Issue w/ Encoding while using Fedora

Question

Issue w/ Encoding while using Fedora

keenan-smith-data opened this issue 2 years ago · 4 comments

Recieved Warning while trying to Scrape text data from various websites.

Warning in rt_request_handler(request = request, on_redirect = on_redirect, :
input string '^()(\s)#' cannot be translated to UTF-8, is it valid in
'ANSI_X3.4-1968'?

This error happens for any subsequent events after the first:

Warning in rt_request_handler(request = request, on_redirect = on_redirect, :
restarting interrupted promise evaluation

jacobin_pull <- function(hyperlink) {
  session <- polite::bow(hyperlink)
  temp <- polite::scrape(session)
  text_data <-
    temp |>
    rvest::html_element(css = "#post-content") |>
    rvest::html_nodes("p") |>
    rvest::html_text2() |>
    dplyr::as_tibble() |>
    dplyr::rename(text = value) |>
  return(text_data)
}

jacobin_pull_try <- function(hyperlink) {
  tryCatch(
    expr = {
      message(paste("Trying", hyperlink))
      jacobin_pull(hyperlink)
    },
    error = function(cond) {
      message(paste("This URL has caused an error:", hyperlink))
      message(cond)
    },
    warning = function(cond) {
      message(paste("URL has a warning:", hyperlink))
      message(cond)
    },
    finally = {
      message(paste("Processed URL:", hyperlink))
    }
  )
}

jacobin_test_link <- "https://jacobin.com/2022/07/we-still-have-to-take-donald-trump-seriously"
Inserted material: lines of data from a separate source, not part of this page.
Calculated properties

- Cu3Mg9Y [C2/m]: r²SCAN Y 4d orbital occupancy per atom 2.8, barycentre of the filled part of the Y 4d band referenced to the Fermi energy -1.26 eV, Cu 3d orbital occupancy per atom 9.8, barycentre of the filled part of the Cu 3d band referenced to the Fermi energy -3.04 eV
- C5H2N2O6U [C2/c]: r2SCAN+rVV10 U 6d orbital occupancy per atom 1.7, normalized first moment of the occupied U 6d projected density of states about the VBM -3.69 eV, U 5f orbital occupancy per atom 2.6, normalized first moment of the occupied U 5f projected density of states about the VBM -1.81 eV, C 2p orbital occupancy per atom 2.3, normalized first moment of the occupied C 2p projected density of states about the VBM -5.45 eV
- ScIr2Al [Fm-3m]: r²SCAN Sc 3d orbital occupancy per atom 1.9, barycentre of the filled part of the Sc 3d band referenced to the Fermi energy -3.50 eV, Ir 5d orbital occupancy per atom 8.1, barycentre of the filled part of the Ir 5d band referenced to the Fermi energy -3.50 eV, Al 3p orbital occupancy per atom 2.3, barycentre of the filled part of the Al 3p band referenced to the Fermi energy -4.41 eV
- Mn8KO16 [P-1]: r2SCAN+U K 3p orbital occupancy per atom 6.0, barycentre of the filled part of the K 3p band referenced to the Fermi energy -12.68 eV, Mn 3d orbital occupancy per atom 4.8, barycentre of the filled part of the Mn 3d band referenced to the Fermi energy -5.44 eV, O 2p orbital occupancy per atom 4.9, barycentre of the filled part of the O 2p band referenced to the Fermi energy -4.62 eV
- AlYLa14 [P4/mmm]: r²SCAN La 5d orbital occupancy per atom 2.3, barycentre of the filled part of the La 5d band referenced to the Fermi energy -0.94 eV, La 4f orbital occupancy per atom 0.1, barycentre of the filled part of the La 4f band referenced to the Fermi energy -0.60 eV, Y 4d orbital occupancy per atom 1.8, barycentre of the filled part of the Y 4d band referenced to the Fermi energy -0.78 eV
- AuCu2Pt2 [Cmmm]: r²SCAN Pt 5d orbital occupancy per atom 9.0, barycentre of the filled part of the Pt 5d band referenced to the Fermi energy -3.03 eV, Cu 3d orbital occupancy per atom 9.8, barycentre of the filled part of the Cu 3d band referenced to the Fermi energy -2.45 eV, Au 5d orbital occupancy per atom 9.7, barycentre of the filled part of the Au 5d band referenced to the Fermi energy -4.85 eV
- ScNiBaSe3 [P-1]: r2SCAN+rVV10 Ba 5p orbital occupancy per atom 6.0, normalized first moment of the occupied Ba 5p projected density of states about the VBM -13.45 eV, Ni 3d orbital occupancy per atom 8.8, normalized first moment of the occupied Ni 3d projected density of states about the VBM -1.84 eV, Sc 3d orbital occupancy per atom 1.7, Se 4p orbital occupancy per atom 5.0
- Cr4CaS8 [R-3m]: r²SCAN Cr 3d orbital occupancy per atom 4.7, barycentre of the filled part of the Cr 3d band referenced to the Fermi energy -2.17 eV, S 3p orbital occupancy per atom 4.7, barycentre of the filled part of the S 3p band referenced to the Fermi energy -2.75 eV
- Sb2O2Se [I4/mmm]: r²SCAN Se 4p orbital occupancy per atom 4.7, normalized first moment of the occupied Se 4p projected density of states about the VBM -1.94 eV
- Pt3NiTe8 [C2/m]: r2SCAN+rVV10 Te 5p orbital occupancy per atom 4.1, barycentre of the filled part of the Te 5p band referenced to the Fermi energy -3.75 eV
- AlLi4SbO6 [C2]: r²SCAN Al 3p orbital occupancy per atom 0.7, normalized first moment of the occupied Al 3p projected density of states about the VBM -3.26 eV, Sb 5s orbital occupancy per atom 0.7, normalized first moment of the occupied Sb 5s projected density of states about the VBM -7.27 eV, Sb 5p orbital occupancy per atom 1.1, normalized first moment of the occupied Sb 5p projected density of states about the VBM -4.17 eV
- Co4Ca3Ge4 [I-43m]: r²SCAN Co 3d orbital occupancy per atom 8.0, barycentre of the filled part of the Co 3d band referenced to the Fermi energy -1.85 eV, Ge 4s orbital occupancy per atom 1.6, barycentre of the filled part of the Ge 4s band referenced to the Fermi energy -8.91 eV, Ge 4p orbital occupancy per atom 3.5, barycentre of the filled part of the Ge 4p band referenced to the Fermi energy -2.91 eV
- CrMgY2O6 [P-1]: r2SCAN+U Y 4d orbital occupancy per atom 1.2, normalized first moment of the occupied Y 4d projected density of states about the VBM -3.22 eV, Cr 3d orbital occupancy per atom 3.9, normalized first moment of the occupied Cr 3d projected density of states about the VBM -3.08 eV, O 2p orbital occupancy per atom 5.0, normalized first moment of the occupied O 2p projected density of states about the VBM -2.70 eV
- IrLaPN [P4/nmm]: r²SCAN La 5d orbital occupancy per atom 1.7, barycentre of the filled part of the La 5d band referenced to the Fermi energy -3.68 eV, La 4f orbital occupancy per atom 0.2, barycentre of the filled part of the La 4f band referenced to the Fermi energy -2.61 eV, Ir 5d orbital occupancy per atom 7.8, barycentre of the filled part of the Ir 5d band referenced to the Fermi energy -4.54 eV
- C11H10MoNO4Pt [P-1]: r2SCAN+rVV10 Pt 5d orbital occupancy per atom 8.8, normalized first moment of the occupied Pt 5d projected density of states about the VBM -2.60 eV, C 2p orbital occupancy per atom 2.6, normalized first moment of the occupied C 2p projected density of states about the VBM -5.77 eV, O 2p orbital occupancy per atom 4.4, normalized first moment of the occupied O 2p projected density of states about the VBM -6.37 eV
- Al6PtY2Ge4 [R-3m]: r²SCAN Y 4d orbital occupancy per atom 2.0, barycentre of the filled part of the Y 4d band referenced to the Fermi energy -3.08 eV, Pt 5d orbital occupancy per atom 9.0, barycentre of the filled part of the Pt 5d band referenced to the Fermi energy -4.88 eV, Al 3p orbital occupancy per atom 1.9, barycentre of the filled part of the Al 3p band referenced to the Fermi energy -4.66 eV
- IrYGe [P-62m]: r²SCAN Y 4d orbital occupancy per atom 2.2, barycentre of the filled part of the Y 4d band referenced to the Fermi energy -2.71 eV, Ir 5d orbital occupancy per atom 8.0, barycentre of the filled part of the Ir 5d band referenced to the Fermi energy -2.70 eV, Ge 4s orbital occupancy per atom 1.3, barycentre of the filled part of the Ge 4s band referenced to the Fermi energy -9.18 eV
- Ta2Mn2O7 [C2/m]: r2SCAN+U Mn 3d orbital occupancy per atom 5.1, normalized first moment of the occupied Mn 3d projected density of states about the VBM -2.17 eV, Ta 5d orbital occupancy per atom 2.4, normalized first moment of the occupied Ta 5d projected density of states about the VBM -4.73 eV, O 2p orbital occupancy per atom 5.0, normalized first moment of the occupied O 2p projected density of states about the VBM -3.60 eV
- LaCrUO6 [P-31c]: r2SCAN+U La 5d orbital occupancy per atom 1.0, normalized first moment of the occupied La 5d projected density of states about the VBM -3.46 eV, La 4f orbital occupancy per atom 0.2, normalized first moment of the occupied La 4f projected density of states about the VBM -2.47 eV, Cr 3d orbital occupancy per atom 4.1, normalized first moment of the occupied Cr 3d projected density of states about the VBM -2.11 eV
- Bi3Sr6O2 [I4/mmm]: r2SCAN+rVV10 Bi 6s orbital occupancy per atom 1.8, barycentre of the filled part of the Bi 6s band referenced to the Fermi energy -9.51 eV, Bi 6p orbital occupancy per atom 4.8, barycentre of the filled part of the Bi 6p band referenced to the Fermi energy -0.82 eV, O 2p orbital occupancy per atom 5.4, barycentre of the filled part of the O 2p band referenced to the Fermi energy -2.49 eV
- Co4Zr3As4 [Pm]: r²SCAN As 4p orbital occupancy per atom 3.8, barycentre of the filled part of the As 4p band referenced to the Fermi energy -4.44 eV
- CeKF4 [Pnma]: r2SCAN+U K 3p orbital occupancy per atom 6.0, normalized first moment of the occupied K 3p projected density of states about the VBM -13.36 eV, Ce 5d orbital occupancy per atom 0.9, normalized first moment of the occupied Ce 5d projected density of states about the VBM -6.15 eV, Ce 4f orbital occupancy per atom 1.2, normalized first moment of the occupied Ce 4f projected density of states about the VBM -0.34 eV
- Ga2Cu3Dy [P6/mmm]: r²SCAN Dy 5d orbital occupancy per atom 2.3, barycentre of the filled part of the Dy 5d band referenced to the Fermi energy -2.38 eV, Cu 3d orbital occupancy per atom 9.7, barycentre of the filled part of the Cu 3d band referenced to the Fermi energy -3.42 eV, Ga 4s orbital occupancy per atom 1.2, barycentre of the filled part of the Ga 4s band referenced to the Fermi energy -7.18 eV
- C9H13N5S2 [P-1]: r2SCAN+rVV10 S 3p orbital occupancy per atom 4.5, normalized first moment of the occupied S 3p projected density of states about the VBM -1.37 eV
- RuCd2Ag3O6 [C2/m]: r²SCAN Ag 4d orbital occupancy per atom 9.7, normalized first moment of the occupied Ag 4d projected density of states about the VBM -2.97 eV, Cd 4d orbital occupancy per atom 9.9, normalized first moment of the occupied Cd 4d projected density of states about the VBM -6.97 eV, Ru 4d orbital occupancy per atom 5.5, normalized first moment of the occupied Ru 4d projected density of states about the VBM -4.24 eV
- Pd4Sr2Sb3P [P-4m2]: r²SCAN Pd 4d orbital occupancy per atom 9.4, barycentre of the filled part of the Pd 4d band referenced to the Fermi energy -3.33 eV, Sb 5s orbital occupancy per atom 1.7, barycentre of the filled part of the Sb 5s band referenced to the Fermi energy -9.70 eV, Sb 5p orbital occupancy per atom 3.7, barycentre of the filled part of the Sb 5p band referenced to the Fermi energy -3.22 eV
- Mn2Ca2O5 [Ima2]: r2SCAN+U Mn 3d orbital occupancy per atom 5.0, barycentre of the filled part of the Mn 3d band referenced to the Fermi energy -4.18 eV, O 2p orbital occupancy per atom 5.2, barycentre of the filled part of the O 2p band referenced to the Fermi energy -3.79 eV
- Eu2Co3O8 [C2/m]: r2SCAN+U O 2p orbital occupancy per atom 4.9, normalized first moment of the occupied O 2p projected density of states about the VBM -3.06 eV
- BiLa3O2 [I4/mmm]: r²SCAN Bi 6p orbital occupancy per atom 3.7, barycentre of the filled part of the Bi 6p band referenced to the Fermi energy -2.79 eV, O 2p orbital occupancy per atom 4.7, barycentre of the filled part of the O 2p band referenced to the Fermi energy -5.64 eV
- ScFeO2Cl2 [Pmm2]: r2SCAN+U+rVV10 Fe 3d orbital occupancy per atom 5.7, normalized first moment of the occupied Fe 3d projected density of states about the VBM -5.59 eV, Sc 3d orbital occupancy per atom 1.2, normalized first moment of the occupied Sc 3d projected density of states about the VBM -2.53 eV, O 2p orbital occupancy per atom 5.1, normalized first moment of the occupied O 2p projected density of states about the VBM -2.47 eV
- KEuGe2O6 [C2/c]: r²SCAN K 3p orbital occupancy per atom 6.0, normalized first moment of the occupied K 3p projected density of states about the VBM -11.55 eV, Eu 5d orbital occupancy per atom 1.1, normalized first moment of the occupied Eu 5d projected density of states about the VBM -2.81 eV, Eu 4f orbital occupancy per atom 6.2, normalized first moment of the occupied Eu 4f projected density of states about the VBM -0.88 eV
- Rh4AuIn5 [P4/mmm]: r²SCAN Rh 4d orbital occupancy per atom 8.5, barycentre of the filled part of the Rh 4d band referenced to the Fermi energy -2.51 eV, Au 5d orbital occupancy per atom 9.6, barycentre of the filled part of the Au 5d band referenced to the Fermi energy -5.12 eV, In 5s orbital occupancy per atom 1.0, barycentre of the filled part of the In 5s band referenced to the Fermi energy -6.98 eV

jacobin_test_link_2 <- "https://jacobin.com/2022/07/ukraine-russia-war-debt-forgiveness-us-eu"

jacobin_test_3 <- "https://jacobin.com/2022/06/american-exceptionalism-off-the-rails"

jac_test <- jacobin_pull_try(jacobin_test_link)
jac_test_2 <- jacobin_pull_try(jacobin_test_link_2)
jac_test_3 <- jacobin_pull_try(jacobin_test_3)

Sys Environment:

R version 4.1.3 (2022-03-10)
Platform: x86_64-redhat-linux-gnu (64-bit)
Running under: Fedora Linux 36 (Xfce)

Matrix products: default
BLAS/LAPACK: /usr/lib64/libflexiblas.so.3.2

locale:
[1] LC_CTYPE=en_US.UTF-8 LC_NUMERIC=C
[3] LC_TIME=en_US.UTF-8 LC_COLLATE=en_US.UTF-8
[5] LC_MONETARY=en_US.UTF-8 LC_MESSAGES=en_US.UTF-8
[7] LC_PAPER=en_US.UTF-8 LC_NAME=C
[9] LC_ADDRESS=C LC_TELEPHONE=C
[11] LC_MEASUREMENT=en_US.UTF-8 LC_IDENTIFICATION=C

I tried to look into the source code to discover the issue but it's outside of my current understanding.

rvest::read_html() does not tigger the same error.

EDIT: Forgot to mention, ran the same code on windows and did not have the same issue.

Answer 1 · 2022-08-02T11:20:32.000Z

I believe this is {robotstxt} issue. @petermeissner can you please look into it?

Answer 2 · 2022-08-02T14:12:52.000Z

Hmmm, sounds like a robotstxt issue or even something deeper … did you try running it on other Linux distribution (Debian/Ubuntu) ?

Answer 3 · 2022-08-02T14:14:14.000Z

I will look into it

Answer 4 · 2022-08-02T17:09:05.000Z

Did not try any Debian distro. Only tried Windows and Fedora 36. I got it to work once on Fedora, but I couldn't reproduce it. I tried changing the locale settings on Fedora with no effect. I changed scraping to read_html() and got no issue with encoding.

I tried other sites and had the same issue. I have a series of functions like the one written above and I tried each one same series of errors.